I am trying to understand different forms of loss functions. I get confused with the terms cross entropy-loss and negative log-likelihood losses. I have seen the two following definitions of cross entropy-loss and negative log-likelihood losses (both terms are used for both formulas). The first one is (in the following paper: Improved Knowledge Graph Embedding using Background Taxonomic Information - Fatemi et al.: in the Objective Function and Training Section):
- $-\sum_{n=1}^{N}\{ t_n\log(y_n) + (1 - t_n)\log (1-y_n) \}$, where $t_n$ is the label (either 0 or 1) and $y_n$ is the probability
and the second one is (in the following paper: Low-Dimensional Hyperbolic Knowledge Graph Embeddings - Chami et al.: Equation 11):
- $\sum_{n=1}^{N} \log(1+\exp(-t_ny_n)) $, where $t_n$ is the label (BUT either -1 or 1) AND $y_n$ is NOT a probability but a similarity score (distance in this case)

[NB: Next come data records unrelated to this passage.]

Relaxed crystal structures

MgVO2 (P-1), no spin, relaxed in r2SCAN:
{"group": "P-1", "cell": {"a": 5.683, "b": 5.747, "c": 5.359, "alpha": 74.6, "beta": 74.59, "gamma": 60.11}, "sites": [["V", "2i", 0.2522, 0.2102, -0.0018], ["V", "2i", 0.211, 0.7859, -0.0006], ["Mg", "1b", 0, 0, 0.5], ["Mg", "1f", 0.5, 0, 0.5], ["Mg", "1g", 0, 0.5, 0.5], ["Mg", "1h", 0.5, 0.5, 0.5], ["O", "2i", 0.3751, 0.373, 0.2453], ["O", "2i", 0.8738, 0.3771, 0.257], ["O", "2i", 0.3739, 0.8628, 0.2691], ["O", "2i", 0.8697, 0.873, 0.2826]]}

Relaxed surfaces of Cu3Li (Pmmn)

Miller indices refer to the conventional cell with roughly a = 4.2 Å, b = 5.1 Å, c = 4.4 Å. A slab's termination, or an adsorbate's site, needn't be the most stable one. Unless it was free, the lattice is the bulk crystal's, which may come from another functional.

A (001) slab (18 Cu and 6 Li atoms), relaxed in r2SCAN:
24
Lattice="4.1786 0 0 0 5.0356 0 0 0 25.9458" pbc="T T F"
Li 1.045 1.259 6.7
Cu 1.045 3.777 7.292
Cu 3.134 2.534 7.838
Cu 3.134 5.019 7.838
Cu 1.045 0.035 9.291
Cu 1.045 2.482 9.291
Cu 3.134 1.259 9.986
Li 3.134 3.777 10.072
Li 1.045 1.259 11.498
Cu 1.045 3.777 11.52
Cu 3.134 0.009 12.25
Cu 3.134 2.509 12.25
Cu 1.045 2.526 13.696
Cu 1.045 5.027 13.696
Cu 3.134 1.259 14.426
Li 3.134 3.777 14.448
Li 1.045 1.259 15.873
Cu 1.045 3.777 15.959
Cu 3.134 2.553 16.654
Cu 3.134 5 16.654
Cu 1.045 0.016 18.108
Cu 1.045 2.502 18.108
Cu 3.134 1.259 18.654
Li 3.134 3.777 19.246

A (100) slab (18 Cu and 6 Li atoms), relaxed in r2SCAN:
24
Lattice="4.4209 0 0 0 5.0356 0 0 0 24.5864" pbc="T T F"
Li 3.711 1.259 6.599
Cu 1.487 2.559 7.182
Cu 3.706 3.777 7.192
Cu 1.487 4.994 7.182
Cu 0.771 1.259 9.148
Cu 2.976 0.026 9.157
Cu 2.976 2.491 9.157
Li 0.747 3.777 9.239
Cu 1.48 0.006 11.248
Cu 1.48 2.512 11.248
Cu 3.628 3.777 11.246
Li 3.704 1.259 11.267
Cu 0.793 1.259 13.341
Cu 2.941 2.524 13.338
Li 0.717 3.777 13.32
Cu 2.941 5.029 13.338
Li 3.674 1.259 15.347
Cu 1.445 2.544 15.429
Cu 3.65 3.777 15.439
Cu 1.445 5.009 15.429
Cu 2.934 0.041 17.404
Cu 0.715 1.259 17.395
Cu 2.934 2.476 17.404
Li 0.709 3.777 17.988

A (121) slab (36 Cu and 12 Li atoms), relaxed in r2SCAN:
48
Lattice="6.0831 0 0 -0.3425 7.8895 0 0 0 24.1617" pbc="T T F"
Li 5.678 2.777 6.723
Li -0.205 6.298 6.997
Cu 1.233 0.708 7.24
Cu 2.506 6.714 7.158
Cu 3.893 4.673 7.266
Cu 3.023 2.382 7.397
Cu 4.672 0.482 7.483
Cu 1.539 4.402 7.495
Cu 5.641 4.413 8.944
Cu 1.084 2.466 8.977
Cu 4.046 6.392 9.022
Li 2.757 0.485 9.084
Cu 0.15 0.121 9.31
Cu 4.689 2.137 9.298
Cu 1.415 6.078 9.294
Li 3.052 4.033 9.399
Cu 1.081 4.113 10.934
Cu 4.338 0.174 10.972
Cu 2.741 2.111 10.977
Li 5.573 6.075 10.958
Cu 2.997 5.754 11.214
Li 0.193 1.759 11.265
Cu 4.662 3.744 11.254
Cu 1.43 7.691 11.269
Cu 4.291 1.808 12.907
Li 2.677 3.792 12.897
Cu 1.098 5.75 12.893
Cu 5.614 7.687 12.948
Cu 1.789 1.439 13.227
Cu 0.13 3.441 13.185
Cu 4.616 5.378 13.19
Li 3.038 7.366 13.204
Li 5.902 1.519 14.763
Cu 4.264 3.414 14.863
Cu 2.72 5.431 14.852
Cu 1.113 7.363 14.867
Li 0.114 5.066 15.078
Cu 4.565 7.049 15.14
Cu 3.313 1.139 15.218
Cu 1.786 3.086 15.185
Cu 1.332 1.15 16.666
Cu 4.281 5.07 16.678
Cu 5.931 3.17 16.764
Cu 5.061 0.879 16.896
Cu 1.637 4.844 16.921
Cu 0.022 6.728 17.004
Li 2.733 7.143 17.164
Li 3.275 2.775 17.439

A (102) slab (36 Cu and 12 Li atoms), relaxed in r2SCAN:
48
Lattice="5.0356 0 0 0 9.4544 0 0 0 24.3263" pbc="T T F"
Li 1.259 8.82 6.812
Li 3.777 6.441 7.009
Cu 0.016 4.116 7.226
Cu 2.502 4.116 7.226
Cu 3.777 9.073 7.348
Cu 0.005 1.685 7.49
Cu 2.512 1.685 7.49
Cu 1.259 6.209 7.585
Cu 0.004 7.802 9.006
Cu 2.514 7.802 9.006
Li 1.259 3.103 9.15
Cu 3.777 3.146 9.082
Cu 1.259 0.527 9.358
Cu 2.546 5.319 9.418
Cu 5.007 5.319 9.418
Li 3.777 0.62 9.464
Cu 0 2.073 11.037
Cu 2.517 2.073 11.037
Li 1.259 6.796 11.045
Cu 3.777 6.85 10.98
Cu 0.012 8.991 11.318
Cu 2.506 8.991 11.318
Cu 1.259 4.271 11.378
Li 3.777 4.286 11.367
Cu 3.777 1.049 12.949
Li 1.259 1.034 12.96
Cu 2.53 5.783 13.008
Cu 5.024 5.783 13.008
Cu 0 3.247 13.289
Cu 2.518 3.247 13.289
Cu 1.259 7.925 13.347
Li 3.777 7.978 13.281
Cu 0.028 0.001 14.908
Cu 2.489 0.001 14.908
Li 1.259 4.7 14.863
Cu 3.777 4.793 14.968
Cu 1.259 2.174 15.244
Li 3.777 2.217 15.177
Cu 2.522 6.972 15.32
Cu 5.031 6.972 15.32
Cu 3.777 8.566 16.742
Cu 2.523 3.635 16.836
Cu 5.03 3.635 16.836
Cu 1.259 5.701 16.979
Cu 2.533 1.204 17.1
Cu 5.02 1.204 17.1
Li 1.259 8.333 17.318
Li 3.777 5.955 17.515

I have changed the notation so it is the same for both formulas. Apparently as stated in the following post, cross entropy loss and negative log likelihood are equivalent. But are the above two formulas the same, I don't think so? Where is the difference? Is it because one time they use probabilities and the other time just a similarity score?
Thank you for your help! I really appreciate it! :D
(There are quite a few papers using those two formulas, the two above were just an example)